There are existing provisions in the Bill that provide safeguards against the fraudulent phoenixing behaviour that the new clause targets. Section 216 of the Insolvency Act 1986 makes provision for restriction and prohibition on the re-use of a company name when new companies are formed, which is an intrinsic feature of phoenixing and one that the hon. Gentleman addresses in his new clause. That provision will be complemented by the new powers contained in the Bill. For instance, the registrar may choose to exercise the power to compel the production of information to help her determine whether an application to incorporate a company complies with the proper delivery requirements. They will include that those named as prospective directors can lawfully act as such, which would not be the case if they were barred under the 1986 Act from acting as a director of a company using a prohibited name, and the registrar would be empowered to reject the incorporation application. Furthermore, the registrar will have greater power to direct companies to change their names if they deliberately mislead in their purpose. Such powers provide the registrar with a powerful tool when considering new company registrations.
The registrar will be able to examine and interrogate information already held and share data with law enforcement partners and other authorities. That will allow other key characteristics such as verified identities, the registered office, proposed officers and business activities to be critically assessed with intelligence received to spot patterns of phoenixing.
If adopted, the new clause would be largely duplicative of provisions already in place or those introduced by the Bill. It would also erode the registrar’s discretion in the application of their powers as envisaged. There will be some instances when companies are captured by the new clause and are not culpable, but are merely victims of a legitimate business failure trying to start their enterprise. For instance, the new clause mentions companies that have
“been subject to winding up procedures”.
In that situation, they may be companies that have not necessarily gone into liquidation. There might be other legitimate reasons that those procedures have taken place, which may not be reflective of something that might be considered phoenixing. So, the registrar must be allowed to apply their powers according to the facts and information available. As I have said, I am keen to look at that, including the pre-pack rules, to see where we can tighten up on the matter to make sure those instances are minimised. For all those reasons, I hope the hon. Member will withdraw his new clause.

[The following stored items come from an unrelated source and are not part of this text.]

DFT results

Within r2SCAN+rVV10 with HSE06 band edges, Tl(0001) deposited on MgCO₃(101̄4) is found to have a φBn of 2.07 eV.
Within r2SCAN+rVV10 with HSE06 band edges, Ruddlesden-Popper Ca₃Ti₂O₇(100) on tetragonal BiOI(001) is found to have a VBO (Ca₃Ti₂O₇ − BiOI) of 1.31 eV.
Within r2SCAN with HSE06 band edges, Cd3W on amorphous ZrO2 (remark: a learned potential made the glass; doubtful) is found to have a φBp of 4.031 eV.
Within r2SCAN with HSE06 band edges, Tc on amorphous HfO₂ (remark: a learned potential made the glass; doubtful) is found to have a φBp of 3.826 eV.
Within r2SCAN+rVV10 with HSE06 band edges, cubic GaP(110) on cubic ZnS(110) is found to have a VBO (GaP − ZnS) of 1.13 eV. Measurements on the interface of ZnS with GaP find a valence band offset of 0.83 eV (GaP's edge is the higher).
YIn3 on Si(001) was studied in r2SCAN with HSE06 band edges (remark: this method failed its lab check), where its φBn equals 0.22 eV and its φBp equals 0.90 eV.
TaNi₃ on a c-BN(110) substrate was studied in r2SCAN with HSE06 band edges (remark: this method failed its lab check), where its φBn equals 3.08 eV and its φBp equals 2.70 eV.
Within HSE06 + SOC, the Ga₀.₈₁₂₅In₀.₁₈₇₅N/Ga₀.₄₃₇₅Al₀.₅₆₂₅N heterojunction on a (0001) GaN substrate is found to have a CBO (Ga0.4375Al0.5625N − Ga0.8125In0.1875N) of 1.215 eV, a calculated energy gap of Ga0.8125In0.1875N of 2.385 eV and a calculated energy gap of Ga0.4375Al0.5625N of 4.217 eV.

[PBEsol] tetragonal Ac1 Bi2 Cu1 in P4/nmm, no. 129: magnetization M = 0.00 μB/atom
[r²SCAN+rVV10] orthorhombic H2 I1 Sc1 in Cmc2_1, no. 36: magnetization M = 0.00 μB/atom
[r²SCAN+rVV10] tetragonal Cs2 I5 Li1 Pd1 in P4/mmm, no. 123: magnetization M = 0.00 μB/atom
[r²SCAN+D4] monoclinic Cu1 H1 S1 in P2/c, no. 13: magnetization M = 0.00 μB/atom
First-principles data

Formula, Space group, System, Theory, Remark, Result
B2NP(100) slab, #115, 13.0 Å film, PBEsol, -, surface energy γ 1.29 J/m^2
Pd2NiZn, #123, "neutral Pd vacancy, 32-atom cell", r2SCAN, -, density of states N(E) averaged over approximately EF ± 0.4 eV 0.656 states/eV per atom; spin polarization P close to the Fermi level -59.36 %; total spin magnetic moment of the cell 6.718 Bohr magnetons; maximum site-projected spin moment 0.839 Bohr magnetons
Mg2Y, #141, "Lu substituting for Y, 1 in 8", r2SCAN+SOC, doubtful: it includes the strain energy of another functional's geometry, ΔE_sub 0.15 eV
Ca4Mg(110) slab, #87, 13.6 Å film, HSE06, -, electron work function 2.84 eV
Mg6YTi, #123, -, LDA, -, density of states N(E) averaged over approximately EF ± 0.4 eV 0.953 states/eV per atom; spin polarization P close to the Fermi level 1.92 %; maximum site-projected spin moment 0.662 Bohr magnetons
NbCo4Ni, #216, "neutral Nb-on-Ni antisite, 24-atom cell", AM05, doubtful, total spin magnetic moment of the cell 12.62 Bohr magnetons
K2PbCr2O8, R-3m, "neutral O vacancy (site 2 of 2), 26-atom cell", DD-r2SCANH, -, calculated occupied-unoccupied gap 2.418 eV; total spin magnetic moment of the cell 2 Bohr magnetons; maximum site-projected spin moment 1.579 Bohr magnetons
Ba2AuO2Cl, #166, "neutral Au vacancy, 42-atom cell", r2SCAN, -, average outward movement of the atoms coordinating the defect site 0.224 Å; maximum host-atom displacement Δr_max 0.224 Å
LaFeAl11, P-1, "neutral Al vacancy (next to 8 Al and 2 Fe), 26-atom cell, from the pure elements", r2SCAN, -, formation energy 0.77 eV
Y5PdTe4, I4/m, "(100) surface, 9.5 Å film", PET-MAD-S 1.6 (machine-learned potential), -, surface energy γ 0.85 J/m^2
Ta5VSn2, #115, "Mn substituting for vanadium, 1 in 4", LDA, doubtful: it includes the strain energy of another functional's geometry, ΔE_sub 0.52 eV
Fe3Ni3Pd2, Cmmm, -, PET-OMat-S (machine-learned potential), -, B0 161 GPa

I thank the Minister for his response. The new clause was very much a probing amendment and the Minister points out one weakness. It is a small new clause for dealing with quite a big problem and I may look to table a much more rounded amendment on Report. With that, I beg to ask leave to withdraw the motion.
Clause, by leave, withdrawn.
New Clause 70
Bar on directors in breach of duties receiving public funds
“(1) A company with a director or directors which are in breach of the general duties outlined in Chapter 2 of the Companies Act 2006, or who have been found to have committed statutory breaches of employment law, may not receive Government provided funds or financial support, unless subsection (2) applies.
(2) A company whose director or directors meet the criteria outlined in subsection (1) may receive Government provided funds or financial support if such funds or support are provided solely and specifically for the direct benefit of the company’s employees.”—(Gavin Newlands.)
This new clause seeks to prevent directors who fail to comply with their duties as a company director or with employment law provisions from being able to access funds in instances where these funds are for the benefit of the company and not the company’s employees.
Brought up, and read the First time.